> [Work to be completed]:
In the text about no longer wanting or needing, the disclaimer says it is not about a loss of desire for certain things. List all the things named there as objects of that desire.
START Supplied text
It’s a curious place to be when you notice you no longer want or need.
Disclaimer: This is not about needing or wanting the basic things of life - food, shelter, etc. Nor is it about a loss of desire for relationships, meaningful work or time to pursue interests or projects. Hello, kitchen cabinets I WANT to paint!
Context: I’m in a stage of life I’ve never been which feels to have rushed at me over a period of several months. I confess it’s taken me months to adjust but I think I’m there…I think.
Maybe I should explain by sharing what has been swirling around in my heart and mind:
Nothing to prove
There is some stillness within (and without) I’ve not experienced in many years (maybe ever) because I no longer feel I need to prove myself (not 100% there yet but definitely moving in the right direction). I know who I am and I know I am accepted in the Beloved and nothing can alter that. Neither life nor death nor anything in between.
Years ago, I read this quote and I cannot remember the author. I do believe it was a woman.
“No one has to know who you are for you to be who you are.”
END Supplied text
START Dataset content
# A fitted model's guesses for real and hypothetical materials

With ML-PBEsol + spin-orbit coupling, we obtain for Pt2Ni (P-3m1) a bulk resistivity at room temperature of 6.0 μΩ cm.

With ML-r2SCAN, we obtain for a dilute Cu impurity in Ir (Fm-3m) a solution enthalpy referenced to the pure solute element of 0.48 eV.

Calculations on the interface between largely disordered HfPb and amorphous ZrO2 with ML-r2SCAN (remark: a learned potential made the glass) yield an unrelaxed work of adhesion of 2.46 J m⁻².

Calculations on In0.3125Ga0.6875As0.75Sb0.25/In0.875Ga0.125As0.0625P0.9375 on InP(001) with ML-HSE06 + spin-orbit coupling (remark: this method failed a lab check) yield an Ev(In0.3125Ga0.6875As0.75Sb0.25) - Ev(In0.875Ga0.125As0.0625P0.9375) of 0.64 eV.

Calculations on Zr6RhPd (R-3) with ML-r2SCAN yield an E_form of -0.34 eV atom⁻¹.

Calculations on the interface of Ga0.375In0.625As with GaSb on a (001) In0.625Al0.375As substrate with ML-HSE06 + spin-orbit coupling (remark: this method failed a lab check) yield an Ec(GaSb) - Ec(In0.625Ga0.375As) of 0.96 eV.

Calculations on ZrSe5 (Cmcm) with ML-vdW-DF-cx yield a predicted band gap Eg of 0.00 eV.

With ML-r2SCAN, we obtain for the (12-38) surface of Hf5WOs2 (R-3m) a work function Φ of 3.62 eV.

With ML-r²SCAN+rVV10, we obtain for a neutral missing Ca atom in MgCa3Te4 (Cmmm) (Ca-rich chemical potentials) an energy of formation of 5.61 eV.

Calculations on Rh3Hg3Hf6Y2Na2 (I4mm) with ML-PBEsol yield a bulk modulus of 62 GPa.

With an ML model of the study of a defect (r²SCAN, against HSE06's band edges), we obtain for interstitial Pt in Sc2TiO5 (Cmc21) (remark: further charges may be stable) an energy of formation of the defect with the Fermi energy at the gap centre, in the growth limit that favours it of 2.37 eV.

With ML-r²SCAN with HSE06 band edges, we obtain for a missing O atom in Ca2O3 (P2_1/c) (defect formation energy minimized over growth conditions) (remark: further charges may be stable) an energy of defect formation with the Fermi level at the gap centre of 0.38 eV.

Calculations on CuGdEuO4 (I4mm) with ML-r²SCAN+U+rVV10 yield a predicted band gap Eg of 0.54 eV.

With ML-r2SCAN, we obtain for Zr3Sc3Sb2As6Pd4 (P1) a predicted band gap Eg of 0.00 eV.

Calculations on the (110) surface plane of sinoite (Si2ON2) with ML-r2SCAN yield an E_surf of 2.08 J m⁻².

With ML-r2SCAN, we obtain for Nb2LaSrO8 (I-4) a predicted band gap Eg of 0.00 eV.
END Dataset content
> [Response to the exercise]:
- relationships
- meaningful work
- time to pursue interests or projects